For different problem instances, particular algorithms may achieve different successes; others may achieve worse results at different numbers of tasks. The best option is to obtain results of different algorithms and of different runs.

The goal of this scheduling is to find an optimum solution satisfying the requirements and constraints enforced by the given specification of the tasks and resources as well as criteria.

As for the optimality criteria for the manufacturing system for better control, we shall assume its minimum cost, maximum operating speed, and minimum power consumption.

We will apply multi-criteria optimization in sense of Pareto. The solution is optimized in sense of Pareto if it is not possible to find a better solution, regarding at least one criterion without deterioration in accordance to other criteria. The solution dominates other ones if all its features are better. Pareto ranking of the solution is the number of solutions in a pool which do not dominate it. The process of synthesis will produce a certain number of non-dominated solutions.
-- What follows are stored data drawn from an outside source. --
{"compound": "Cs2HBr", "space_group": "P4/mmm", "method": "r²SCAN+rVV10", "theoretical Eg [eV]": 3.6}
{"compound": "tetragonal silver indium disulfide", "method": "HSE06", "magnetic moment per atom [Bohr magnetons per atom]": 0.0}
{"compound": "Ni2VSb3", "space_group": "Cmcm", "system": "double counting: fixed, kelvin: 600", "method": "PBEsol+DMFT at 600 K with a fixed double counting, paramagnetic", "gap in the paramagnetic DMFT spectral function [eV]": 0.0, "ratio of the DMFT effective mass to the band mass": 1.8, "DMFT electronic specific heat coefficient per formula unit [mJ/(mol K²)]": 15.3, "largest long-lived local moment of the paramagnet along a single axis from dynamical mean-field theory [μ_B]": 1.1, "largest equal-time local moment ⟨m_z²⟩^(1/2) from dynamical mean-field theory (DMFT) [μ_B]": 2.21}
{"compound": "Pd2Ca2Ge", "space_group": "Fdd2", "method": "r²SCAN", "theoretical density [g/cm^3]": 5.67, "E_hull (compound itself excluded from the hull) [meV per atom]": -22, "cohesive energy [eV atom⁻¹]": 4.07, "density of states at the Fermi energy [per eV per atom]": 0.23}
{"compound": "BaAu2SiS4", "space_group": "C2221", "method": "HSEsol", "volume [A^3/atom]": 24}
{"compound": "w-BN", "space_group": "P63mc", "method": "HSE06", "theoretical direct band gap [eV]": 9.90, "measured": "BN (hexagonal (layered), P63/mmc): smallest direct gap 6.42 eV (film, 300 K, photocurrent excitation spectroscopy)"}
{"compound": "MnPO4", "space_group": "Cmcm", "method": "r²SCAN", "volume [A^3/atom]": 11}
{"compound": "AuLaO3", "space_group": "C2/c", "method": "HSE06", "magnetic moment per atom [Bohr magnetons per atom]": 0.0}
{"compound": "Sn2NaI5", "space_group": "I4/mcm", "method": "r²SCAN+rVV10", "volume [A^3/atom]": 36}
{"compound": "Fe3LiO5", "space_group": "P2_1", "method": "PBE", "magnetic moment per atom [Bohr magnetons per atom]": 0.0}
{"compound": "BiSnCs2As", "space_group": "C2/m", "method": "r²SCAN", "volume [A^3/atom]": 45}
{"compound": "Sr2Ni3Pt6B6", "space_group": "P6/mmm", "method": "r²SCAN", "magnetic moment per atom [Bohr magnetons per atom]": 0.0}
{"compound": "RhMnKS3", "space_group": "R-3m", "method": "r²SCAN", "magnetic moment per atom [Bohr magnetons per atom]": 0.0}
{"compound": "NdSn3Sb5", "space_group": "P3m1", "method": "PBEsol", "theoretical density [g/cm^3]": 6.87, "density of states at the Fermi energy [per eV per atom]": 0.14}
{"compound": "CrGaO2", "space_group": "R-3m", "method": "r²SCAN+U", "volume [A^3/atom]": 11}
{"compound": "lithium iron(III) diphosphate (LiFeP2O7)", "space_group": "P2_1", "method": "r²SCAN+U", "theoretical density [g/cm^3]": 3.05, "E_hull (compound itself excluded from the hull) [meV per atom]": -26}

Computed values

rhombohedral NaAgZn₄Sc₂O₈ [R-3m]
functional: DFT-r2SCAN
volume per atom: 12.3 Å³/atom

rhombohedral ScInS₂ [R-3m]
functional: DFT-HSE06
volume per atom: 22.8 Å³/atom

trigonal Tl₂Pd₃PtTe₆ [P-3m1]
functional: r2SCAN+rVV10
volume per atom: 26.3 Å³/atom

monoclinic Na₂Li₂NbO₄ [P2/c]
functional: DFT-r2SCAN
volume per atom: 12.1 Å³/atom

orthorhombic Cs₂HgSiSe₄ [Fddd]
functional: DFT-r2SCAN
volume per atom: 36.5 Å³/atom

orthorhombic ordered W₀.₅Mo₀.₅Ru [Pmm2]
functional: SCAN
volume per atom: 14.5 Å³/atom

rhombohedral Ba₃LaSb₃ [R3c]
functional: r2SCAN+rVV10
volume per atom: 38.6 Å³/atom

MgTe9 [C2]
functional: r2SCAN+rVV10
volume per atom: 33.2 Å³/atom

hexagonal Ni₃In₂Ga [P-6m2]
functional: DFT-PBEsol
volume per atom: 15.7 Å³/atom

tetragonal ordered Hg₀.₅Cd₀.₅Se [P-4m2]
functional: r2SCAN+rVV10
volume per atom: 28.7 Å³/atom

InMo3Tc3Se8 [R3]
functional: r2SCAN+rVV10
volume per atom: 20.8 Å³/atom

cubic ZrTi₂Mo [Fm-3m]
functional: DFT-r2SCAN
volume per atom: 17.9 Å³/atom

orthorhombic VReN₄H₄ [Pmma]
functional: r2SCAN+rVV10
volume per atom: 7.6 Å³/atom

trigonal Al₃SiCN₃ [P3m1]
functional: DFT-r2SCAN
volume per atom: 10.4 Å³/atom

trigonal CaPb₂ [P-3m1]
functional: optB86b-vdW
volume per atom: 31.7 Å³/atom

Mo8C15O8N3Cl16 [C2]
functional: r2SCAN+rVV10
volume per atom: 15.9 Å³/atom

tetragonal Re₂BeB₂ [P4/mbm]
functional: DFT-r2SCAN
volume per atom: 9.5 Å³/atom

BaAs2O6 [C2]
functional: r2SCAN+rVV10
volume per atom: 14.5 Å³/atom

rhombohedral GeSb₂I₂ [R-3m]
functional: HSE06+D3
volume per atom: 32.9 Å³/atom

hexagonal HfTi₅O₆ [P-6]
functional: r2SCAN+U
volume per atom: 10.9 Å³/atom

triclinic Rh₄Si₅Se₃ [P1]
functional: r2SCAN+rVV10
volume per atom: 16.6 Å³/atom

BaW6Br3Cl11 [R3]
functional: DFT-r2SCAN
volume per atom: 30.8 Å³/atom

hexagonal MoO₃ [P6₃/m]
functional: DFT-r2SCAN
volume per atom: 15.4 Å³/atom
expt.: MoO3 (Pnma): volume 12.69 Å³/atom (diffraction)

BaCu2O4 [Pnma]
functional: r2SCAN+U
volume per atom: 15.7 Å³/atom

Sr2LaNb4SbO8 [P21/m]
functional: DFT-r2SCAN
volume per atom: 15.6 Å³/atom

monoclinic YScTe₂Se₂ [C2/c]
functional: DFT-r2SCAN
volume per atom: 28.0 Å³/atom

Cs3Ga2(AsO4)3 [Cmc21]
functional: DFT-r2SCAN
volume per atom: 19.0 Å³/atom

Pt4TeSe3 [P3m1]
functional: vdW-DF3-opt2
volume per atom: 21.0 Å³/atom

HgGeTe [P3m1]
functional: r2SCAN+rVV10
volume per atom: 27.1 Å³/atom

monoclinic ScPSe₄ [C2/m]
functional: DFT-HSE06
volume per atom: 30.1 Å³/atom

monoclinic KCaCrO₄F [C2/c]
functional: DFT-r2SCAN
volume per atom: 16.4 Å³/atom

monoclinic Ba₄Pb₄Ti₃Nb₄O₂₄ [Cm]
functional: DFT-HSE06
volume per atom: 13.6 Å³/atom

With r2SCAN+D4, we obtain for POF3 (P21/c) a lattice energy of 37.8 kJ/mol.
Calculations on BaCsCl3 (Pnma) with r2SCAN+rVV10 yield a density of 3.56 g/cm³ and a cohesive energy of 4.11 eV/atom.
With DFT (r2SCAN), we obtain for Ta4NiP (P4/mcc) a density of 14.61 g/cm³, an energy above competing phases of 46 meV/atom, a cohesive energy of 7.15 eV/atom and a states at Fermi level of 0.65 per eV per atom.
With r2SCAN+U, we obtain for FeCoCs3O5 (Pm) a largest atomic moment of 3.50 μB, a magnetisation of 0.00 T and a lead of parallel spins over the best other order of -368 meV per magnetic atom.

Although non-dominated solutions do not guarantee that they are an optimal Pareto set of solutions; nevertheless, in case of a set of suboptimal solutions, they constitute one form of higher order optimal set in sense of Pareto and they give, by the way, access to the problem shape of Pareto optimal set of solutions.

Let's assume that we want to optimize a solution of two contradictory requirements: the cost and power consumption Fig. 36.

While using a traditional way with one optimization function, it is necessary to contain two optimal criteria in one value. To do that, it is advisable to select properly the scales for the criteria; if the scales are selected wrongly, the obtained solution will not be optimal. The chart in the illustration shows where, using linearly weighed sum of costs, we will receive the solution which may be optimizes in terms of costs.

Figure 36.
Set of optimal solutions in sense of Pareto.

Cost optimization, power, and time consumption in the problem of scheduling is, undoubtedly, the problem where the potential number of solutions in sense of Pareto is enormous.

Future research: others of instances of scheduling problems, and additional criteria, especially in sense of Pareto and for dependable systems, are still open and this issue is now studied.